• _Brief_:
Decide whether each statement below agrees with the excerpted text on the components of a list for a VAR process. For each one, answer yes or no and quote the words of the text that decide it.
1. The component lambda holds a value chosen by cross validation.
2. The component mse gives the maximum mean squared error.
3. The sparsevar package is distributed under the GNU General Public License v2.

A list with the following components:

mu

A vector of means for each variable.

A

A list (of length p) of the estimated coefficient matrices for the VAR process.

fit

(Optional) The complete results of the penalized least squares estimation.

lambda

The chosen lambda value (by cross validation).

mse

The minimum mean squared error from cross validation.

mse_sd

The standard deviation of the mean squared error.

time

Elapsed time for the estimation.

series

The (possibly transformed) input time series.

residuals

The residuals of the VAR model.

sigma

The estimated variance/covariance matrix of the residuals.

References

The original source code is adapted from the sparsevar package, which is distributed under the GNU General Public License v2.

• _Listed records_:
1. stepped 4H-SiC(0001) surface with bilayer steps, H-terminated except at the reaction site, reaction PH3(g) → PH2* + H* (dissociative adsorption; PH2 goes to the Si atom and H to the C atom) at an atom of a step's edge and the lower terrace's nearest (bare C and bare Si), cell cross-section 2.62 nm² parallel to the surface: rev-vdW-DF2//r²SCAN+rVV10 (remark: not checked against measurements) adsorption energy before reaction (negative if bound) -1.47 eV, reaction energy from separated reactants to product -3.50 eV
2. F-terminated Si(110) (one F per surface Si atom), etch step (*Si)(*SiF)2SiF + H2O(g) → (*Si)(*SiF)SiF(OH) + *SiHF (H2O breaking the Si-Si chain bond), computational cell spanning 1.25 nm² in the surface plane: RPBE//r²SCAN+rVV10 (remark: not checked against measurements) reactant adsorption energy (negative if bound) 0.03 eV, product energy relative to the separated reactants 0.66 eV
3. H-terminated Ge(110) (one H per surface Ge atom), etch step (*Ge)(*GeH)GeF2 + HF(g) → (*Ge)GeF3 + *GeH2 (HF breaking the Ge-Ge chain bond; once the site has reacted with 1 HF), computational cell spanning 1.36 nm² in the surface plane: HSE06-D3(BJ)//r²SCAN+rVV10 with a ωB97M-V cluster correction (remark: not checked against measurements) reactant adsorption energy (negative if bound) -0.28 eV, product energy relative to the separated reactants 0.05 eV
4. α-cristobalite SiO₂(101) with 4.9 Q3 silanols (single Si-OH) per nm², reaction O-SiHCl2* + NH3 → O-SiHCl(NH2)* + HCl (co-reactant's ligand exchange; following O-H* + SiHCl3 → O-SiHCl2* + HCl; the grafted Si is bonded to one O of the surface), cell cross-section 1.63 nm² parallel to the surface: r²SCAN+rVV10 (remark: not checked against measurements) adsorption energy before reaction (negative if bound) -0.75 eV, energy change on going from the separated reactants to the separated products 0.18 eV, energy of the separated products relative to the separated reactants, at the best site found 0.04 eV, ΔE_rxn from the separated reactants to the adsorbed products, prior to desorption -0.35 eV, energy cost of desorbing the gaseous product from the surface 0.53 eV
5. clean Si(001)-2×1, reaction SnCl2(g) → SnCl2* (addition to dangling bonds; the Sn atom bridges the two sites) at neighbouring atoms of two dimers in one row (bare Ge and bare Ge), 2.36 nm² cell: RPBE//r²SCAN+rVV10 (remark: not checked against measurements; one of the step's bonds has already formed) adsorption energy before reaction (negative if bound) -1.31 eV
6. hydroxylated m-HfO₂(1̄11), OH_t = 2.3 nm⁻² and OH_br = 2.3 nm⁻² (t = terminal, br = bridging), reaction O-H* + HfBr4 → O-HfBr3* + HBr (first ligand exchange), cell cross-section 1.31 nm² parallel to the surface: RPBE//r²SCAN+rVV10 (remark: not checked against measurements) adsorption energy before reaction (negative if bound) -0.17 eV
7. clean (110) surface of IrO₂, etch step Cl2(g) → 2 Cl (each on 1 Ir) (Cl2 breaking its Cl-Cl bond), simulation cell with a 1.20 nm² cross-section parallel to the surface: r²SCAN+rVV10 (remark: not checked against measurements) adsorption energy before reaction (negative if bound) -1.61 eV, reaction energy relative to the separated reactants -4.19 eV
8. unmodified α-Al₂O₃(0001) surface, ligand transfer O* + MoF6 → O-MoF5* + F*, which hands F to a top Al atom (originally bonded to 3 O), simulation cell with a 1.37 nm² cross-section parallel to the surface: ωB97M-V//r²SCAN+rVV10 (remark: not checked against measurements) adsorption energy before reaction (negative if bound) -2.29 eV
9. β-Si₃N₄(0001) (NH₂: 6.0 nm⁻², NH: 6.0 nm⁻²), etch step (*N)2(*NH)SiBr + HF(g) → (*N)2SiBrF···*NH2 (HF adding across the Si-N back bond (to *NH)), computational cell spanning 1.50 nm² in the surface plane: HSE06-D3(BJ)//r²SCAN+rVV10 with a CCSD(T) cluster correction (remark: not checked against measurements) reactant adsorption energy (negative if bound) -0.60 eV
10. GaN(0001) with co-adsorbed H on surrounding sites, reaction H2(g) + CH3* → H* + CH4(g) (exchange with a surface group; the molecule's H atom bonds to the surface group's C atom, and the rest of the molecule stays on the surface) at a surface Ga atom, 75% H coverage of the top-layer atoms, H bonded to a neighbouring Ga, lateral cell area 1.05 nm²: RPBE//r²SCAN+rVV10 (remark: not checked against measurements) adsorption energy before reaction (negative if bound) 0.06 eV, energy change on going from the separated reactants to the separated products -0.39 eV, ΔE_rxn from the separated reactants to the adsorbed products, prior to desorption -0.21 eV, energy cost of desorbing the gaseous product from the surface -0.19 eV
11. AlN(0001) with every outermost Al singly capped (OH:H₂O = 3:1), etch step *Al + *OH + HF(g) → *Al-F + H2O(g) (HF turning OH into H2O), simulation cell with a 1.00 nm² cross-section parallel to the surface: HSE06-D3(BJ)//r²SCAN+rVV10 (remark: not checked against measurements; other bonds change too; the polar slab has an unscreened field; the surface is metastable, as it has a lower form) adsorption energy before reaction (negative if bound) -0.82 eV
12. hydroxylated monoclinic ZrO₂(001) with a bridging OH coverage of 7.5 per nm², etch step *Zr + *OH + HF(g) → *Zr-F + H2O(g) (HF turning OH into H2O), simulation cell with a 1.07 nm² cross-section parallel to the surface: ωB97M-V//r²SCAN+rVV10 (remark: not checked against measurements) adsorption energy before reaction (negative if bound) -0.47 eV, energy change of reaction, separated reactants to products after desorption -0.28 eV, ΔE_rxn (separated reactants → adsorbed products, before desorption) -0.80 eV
--
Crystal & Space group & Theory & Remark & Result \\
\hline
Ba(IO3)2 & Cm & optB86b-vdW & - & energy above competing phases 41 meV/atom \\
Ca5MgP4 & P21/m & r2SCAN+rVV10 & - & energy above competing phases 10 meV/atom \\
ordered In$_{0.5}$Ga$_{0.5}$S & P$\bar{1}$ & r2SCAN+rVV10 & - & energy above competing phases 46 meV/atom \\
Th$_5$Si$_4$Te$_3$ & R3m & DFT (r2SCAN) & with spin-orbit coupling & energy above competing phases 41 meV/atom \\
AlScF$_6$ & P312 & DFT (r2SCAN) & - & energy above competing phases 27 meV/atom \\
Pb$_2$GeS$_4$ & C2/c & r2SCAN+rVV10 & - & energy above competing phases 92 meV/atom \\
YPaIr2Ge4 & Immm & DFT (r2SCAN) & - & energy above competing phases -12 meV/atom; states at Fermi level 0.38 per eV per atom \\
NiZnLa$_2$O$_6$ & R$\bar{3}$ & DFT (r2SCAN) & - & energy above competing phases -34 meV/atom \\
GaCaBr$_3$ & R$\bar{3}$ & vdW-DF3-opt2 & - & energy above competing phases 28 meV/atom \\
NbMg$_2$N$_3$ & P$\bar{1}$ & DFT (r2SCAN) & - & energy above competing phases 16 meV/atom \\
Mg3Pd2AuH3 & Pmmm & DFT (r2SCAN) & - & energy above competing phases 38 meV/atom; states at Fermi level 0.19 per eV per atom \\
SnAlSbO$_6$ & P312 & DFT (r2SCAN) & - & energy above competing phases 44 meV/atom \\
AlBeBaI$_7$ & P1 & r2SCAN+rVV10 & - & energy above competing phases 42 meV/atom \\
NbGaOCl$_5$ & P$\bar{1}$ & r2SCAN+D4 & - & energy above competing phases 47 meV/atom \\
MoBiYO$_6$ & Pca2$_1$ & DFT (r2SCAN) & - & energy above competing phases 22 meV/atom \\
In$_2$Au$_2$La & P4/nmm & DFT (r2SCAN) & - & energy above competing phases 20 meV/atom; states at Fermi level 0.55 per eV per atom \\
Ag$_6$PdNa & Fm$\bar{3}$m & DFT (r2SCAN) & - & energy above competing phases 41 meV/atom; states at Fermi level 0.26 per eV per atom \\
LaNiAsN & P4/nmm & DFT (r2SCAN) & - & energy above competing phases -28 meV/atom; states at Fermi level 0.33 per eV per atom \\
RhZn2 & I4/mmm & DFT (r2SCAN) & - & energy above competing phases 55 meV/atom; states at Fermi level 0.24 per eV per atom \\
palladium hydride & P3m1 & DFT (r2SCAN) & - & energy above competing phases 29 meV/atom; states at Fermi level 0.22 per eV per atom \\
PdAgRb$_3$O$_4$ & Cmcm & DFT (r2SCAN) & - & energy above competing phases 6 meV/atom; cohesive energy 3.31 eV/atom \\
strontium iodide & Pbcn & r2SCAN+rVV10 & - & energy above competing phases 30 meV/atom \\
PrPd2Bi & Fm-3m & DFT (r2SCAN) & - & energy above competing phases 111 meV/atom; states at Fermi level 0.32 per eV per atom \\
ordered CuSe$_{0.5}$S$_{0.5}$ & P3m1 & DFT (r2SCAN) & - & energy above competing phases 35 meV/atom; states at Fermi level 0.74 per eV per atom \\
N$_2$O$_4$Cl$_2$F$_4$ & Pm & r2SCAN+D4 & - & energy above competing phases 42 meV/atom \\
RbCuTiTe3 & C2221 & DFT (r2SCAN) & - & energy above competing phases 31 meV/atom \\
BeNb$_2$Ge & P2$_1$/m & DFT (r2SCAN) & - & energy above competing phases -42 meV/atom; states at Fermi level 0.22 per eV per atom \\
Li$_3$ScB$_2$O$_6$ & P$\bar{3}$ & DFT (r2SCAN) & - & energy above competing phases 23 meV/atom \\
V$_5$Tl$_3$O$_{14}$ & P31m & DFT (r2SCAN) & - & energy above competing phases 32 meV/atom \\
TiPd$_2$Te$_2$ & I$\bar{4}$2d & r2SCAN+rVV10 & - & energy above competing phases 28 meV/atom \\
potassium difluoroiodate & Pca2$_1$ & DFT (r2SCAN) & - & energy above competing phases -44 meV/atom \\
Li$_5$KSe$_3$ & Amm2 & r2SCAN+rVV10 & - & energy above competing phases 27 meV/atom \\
...
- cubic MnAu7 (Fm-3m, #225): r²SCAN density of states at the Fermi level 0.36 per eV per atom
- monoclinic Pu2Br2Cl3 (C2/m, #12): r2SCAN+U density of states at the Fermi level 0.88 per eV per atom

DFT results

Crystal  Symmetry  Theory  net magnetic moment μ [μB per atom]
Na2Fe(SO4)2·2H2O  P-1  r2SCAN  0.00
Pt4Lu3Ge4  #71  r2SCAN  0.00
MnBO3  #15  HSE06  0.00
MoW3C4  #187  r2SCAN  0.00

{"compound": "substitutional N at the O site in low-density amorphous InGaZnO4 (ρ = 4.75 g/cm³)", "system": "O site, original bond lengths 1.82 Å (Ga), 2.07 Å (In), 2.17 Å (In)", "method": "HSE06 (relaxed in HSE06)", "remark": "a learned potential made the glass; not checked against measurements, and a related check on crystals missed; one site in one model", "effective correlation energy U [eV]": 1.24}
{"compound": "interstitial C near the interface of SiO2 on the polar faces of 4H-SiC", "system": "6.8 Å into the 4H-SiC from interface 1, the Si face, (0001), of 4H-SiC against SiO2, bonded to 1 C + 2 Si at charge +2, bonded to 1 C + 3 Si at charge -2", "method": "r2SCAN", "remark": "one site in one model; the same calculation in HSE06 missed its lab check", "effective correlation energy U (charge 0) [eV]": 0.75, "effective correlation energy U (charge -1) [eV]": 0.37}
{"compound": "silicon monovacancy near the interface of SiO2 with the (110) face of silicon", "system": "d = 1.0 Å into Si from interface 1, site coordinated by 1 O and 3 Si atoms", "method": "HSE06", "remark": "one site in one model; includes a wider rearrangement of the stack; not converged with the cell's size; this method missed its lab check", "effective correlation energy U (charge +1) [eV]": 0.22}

• _Expected output_:
1. Yes: "The chosen lambda value (by cross validation)."
2. No: "The minimum mean squared error from cross validation."
3. Yes: "the sparsevar package, which is distributed under the GNU General Public License v2."